In a nostalgic moment, I dipped into the February 1961 issue to see what was on the mind of people in this region at that time.
A father and son from Carbonear were taken before court in Harbour Grace and charged with and convicted of committing breaches of the alcoholic liquors act. On the same day, another Carbonear man was charged with and convicted of similar offences. Before that, yet another Carbonear man was charged and convicted. In raids on the three houses, the Mounties found dozens of bottles of gin, rum, beer, wine and whiskey, all of which were claimed.
Doctors felt there was at least one germcarrier of tuberculosis in Harbour Grace.

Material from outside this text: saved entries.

Calculated properties

Formula; Space group; System; Functional; Remark; Result; observed
AgCu3; -; (110) film, about 8 Å thick ({100} on the underlying cubic axes), with In for the outermost Ag; SOGGA; -; density of states within about 0.2 eV of the Fermi energy 0.374 states/eV per atom; -
cubic BaSnO3; Pm-3m, #221; point defect Co_Sn, site fraction 1/8; r²SCAN+rVV10; -; "total spin magnetic moment of the cell 5 μB; largest atomic spin magnetic moment 3.240 μB"; -
Cr2Rh3Zn; P4/mmm, #123; -; DFT-HSE06; -; computed band gap Eg 0.0 eV; -
Hf3Ti5N8; R-3m; O substituting for N (site 3 of 4), 4.17% O; DFT-r2SCAN; -; "unit cell dimension a 3.080 Å; cell parameter along the c axis 60.34 Å; average distance from the dopant site to its 6 nearest neighbors 2.296 Å; change in cell volume per atom 0.249 %"; -
Mg5Zn; R32; (10-10) surface, 9.2 Å film; MS1; -; density of states within about 0.2 eV of the Fermi energy 0.422 states/eV per atom; -
CaMn2NAs; Cmcm; neutral Mn-on-Ca antisite, 30-atom cell; DFT-PBEsol; -; "total spin magnetic moment of the cell 5.072 μB; largest atomic spin magnetic moment 3.716 μB"; -
CaZnAs; C2/m; (010) surface, 4.2 Å film; HSE12s; -; electron affinity 2.6 eV; -
Hf4ZnAlN2; P-6m2, #187; (11-20) surface plane, 6.4 Å thick; AM05; doubtful: it includes the strain energy of another functional's geometry; surface energy γ 2.2 J m-2; -
BiSF; P6_3mc, #186; -; PET-MAD-S 1.6+D3(BJ) (machine-learned potential); -; average volume per atom 21 Å³/atom; -
BaCa2Al; P21/m; -; DFT-PBEsol; -; density of states within about 0.4 eV of the Fermi energy 1.035 states/eV per atom; -
B-Nb2O5; C2/c, #15; point defect Sc_Nb, site fraction 1/8; DFT-r2SCAN; -; "total spin magnetic moment of the cell 2 μB; largest atomic spin magnetic moment 0.658 μB"; -
CaPtPb2O6; Cmmm; neutral H interstitial, 30-atom cell, from the pure elements; DFT-r2SCAN; -; energy of formation -0.4 eV; -
CaPdNiAl5; Imm2, #44; point defect V_Ni×, supercell size: 32 atoms; r²SCAN-L; -; density of states within about 0.4 eV of the Fermi energy 0.358 states/eV per atom; -
CsAuI4O12; C2; neutral I vacancy (site 2 of 2), 36-atom cell; B3LYP; -; "computed maximum gap around the Fermi energy 3.128 eV; computed energy gap between occupied and unoccupied states 3.128 eV; total spin magnetic moment of the cell 1 μB; largest atomic spin magnetic moment 0.317 μB"; undoped CsAuI4O12 (C2): band gap = 2.6 eV
Y2NO; R-3m, #166; point defect C_N, site fraction 1/7; HSEsol; -; density of states within about 0.4 eV of the Fermi energy 0.207 states/eV per atom; -
NbCuAl; I4mm, #107; (110) surface plane, 4.1 Å thick; DFT-PBEsol; -; density of states within about 0.2 eV of the Fermi energy 0.908 states/eV per atom; -
BiSbS2I2; Pmn2_1, #31; -; r²SCAN+D3(BJ); -; me* 0.36 m0; -
BaAu3TlIn2; Pm; -; r²SCAN+D3(BJ)-ATM; -; E_form -0.5 eV atom⁻¹; -
cubic RuSe2; -; point defect Ru_Se×, supercell size: 24 atoms; DFT (LDA); -; "total spin magnetic moment of the cell 1.983 μB; largest atomic spin magnetic moment 0.963 μB"; -
Ta3GaC2; P6_3/mmc, #194; point defect V_Ga×, supercell size: 48 atoms; DFT-PBEsol; -; density of states within about 0.4 eV of the Fermi energy 0.329 states/eV per atom; -
ScZn2SbO6; R3, #146; point defect Sb_Sc×, 40-atom supercell, referenced to the pure elements; DFT-HSE06; doubtful: it includes the strain energy of another functional's geometry; energy of formation 8.0 eV; -
Zn2SiO4-V; Imma, #74; point defect Sn_Si, site fraction 1/4; DFT-r2SCAN; -; "unit cell dimension a 5.820 Å; b-axis lattice constant 11.75 Å; cell parameter along the c axis 8.460 Å; average distance from the dopant site to its 4 nearest neighbors 1.954 Å; change in cell volume per atom 4.589 %"; -
CrTiHfN3; P3m1, #156; -; DFT-r2SCAN; not the ground state; "density of states within about 0.2 eV of the Fermi energy 0.327 states/eV per atom; spin polarization near the Fermi level -6.76 %; largest atomic spin magnetic moment 2.381 μB"; -
PtGaS; P2_1, #4; (100) surface plane, 11.0 Å thick; DFT-r2SCAN; -; E_vac − E_VBM 5.2 eV; -
Rb3RhH6; Fm-3m, #225; point defect Sr_Rb (6-fold site), site fraction 1/12; WC; -; "computed maximum gap around the Fermi energy 1.954 eV; computed energy gap between occupied and unoccupied states 0.000 eV"; -
Cs2BiF6; P-3m1; (10-10) surface, 11.2 Å film; DFT (LDA); doubtful: it includes the strain energy of another functional's geometry; surface energy γ 0.2 J m-2; -
Rb2AsOF5; I4mm, #107; -; SevenNet-0 (machine-learned potential); without LO-TO splitting; maximum zone-center phonon frequency (no LO-TO splitting) 836 cm^-1; -
tetragonal KBH4; -; (100) surface plane, 7.0 Å thick; DFT-r2SCAN; -; E_vac − E_VBM 6.6 eV; -
MnAl; P4/mmm, #123; -; PBEsol+DMFT; -; "largest persistent d-electron local moment in the paramagnet 2.251 μB; maximum equal-time d-shell moment 2.753 μB"; -
β-LiFePO4; -; point defect V_O× (3-fold site), supercell size: 28 atoms; DFT-r2SCAN; -; "computed maximum gap around the Fermi energy 0.619 eV; computed energy gap between occupied and unoccupied states 0.619 eV"; -
L10 TiAl; -; point defect Mn_Al, site fraction 1/16; r²SCAN+rVV10; -; substitution energy E_sub 1.1 eV; -
MoIr2Co; Cmcm, #63; point defect V_Co×, supercell size: 32 atoms; PBEsol+DMFT; -; "largest persistent d-electron local moment in the paramagnet 0.311 μB; maximum equal-time d-shell moment 1.760 μB"; -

A survey was scheduled to determine his/her identity. “There could be two or more others,” the editor noted. “They may not even know they have T.B. and are spreading it.” An “unusually high” number of residents – 17 – had been sent to the sanatorium in 1960. “A big full-population X-ray and patch test survey was undertaken.”
Readers were asked: if you had your life to live over, what would you do? A woman in Carbonear joked, “I wouldn’t want to live my life over again, thank you! All the good-looking young men that I know here would be gone.”
A Carbonear businessman responded: “I am only 27. I still — I hope — have a long way ahead of me, a long life left. It would be foolish of me to go back, if I could, and start life all over again. As far as I am concerned, at my age, the best is yet to come. I can still plan and plot my life.”
Captain Peter Troke, sealing master of the “Kyle,” replied: “Well, if I had my life to live over I wouldn’t be a sea captain, although the sea has treated me well and I’ve been happy on it. I’d be a pilot. I’d take to the air. I love flying.” Meanwhile, he added, “There’s a lot of future for a young man.”
An enthusiastic group of cheerleaders submitted a tribute to the CeeBees: C is for CeeBees, the best hockey team; H is for Hockey, they are on the beam; A is for Alex, the favourite we lost; M is for Money, who cares what the cost? P is for Popular, they are with the crowd; I is for Ice, when they’re on we’re proud. O is for Open we are with the cheers, N is for Never will we leave the old dears; S is for Season that we long to see, Our Conception Bay team is the best one to me!
An addedum stated: “We — the CeeBee Cheerleaders, go along with George Faulkner’s statements...‘The CeeBees, to our minds, are as good as ever they were, and I’m sure the fans in Conception Bay think so, too.’”
In Shearstown, a couple were “the proud owners of no less than 50 little pigs — piglets’ as some people prefer to call them. First when they were born, the Dwyers put the little pigs under heating bulbs to keep them warm and to ensure their survival. The piggies averaged 25 to 40 pounds weight, and were of the quality variety, that is, they were — to put it plainly — ‘more meat than fat,’ or, more specifically, ‘bacon pigs.’”
Two Bay Roberts businesses were set to expand. One, Edward Mercer and his wife, who ran the former A.E. Mercer Store on Water Street, planned to tear down the entire front and rebuild a modern-styled one. “Meanwhile, they have modernized the interior by installing a grocery ‘island’ and by making it easier for people to walk around, handle the goods, and shop.” Second, Duncan L. Snow “has gone out on his own in sheet metal work, furnace and stove installations, etc., and he plans to develop the business and spread it throughout the area.”
Interesting times in Conception Bay!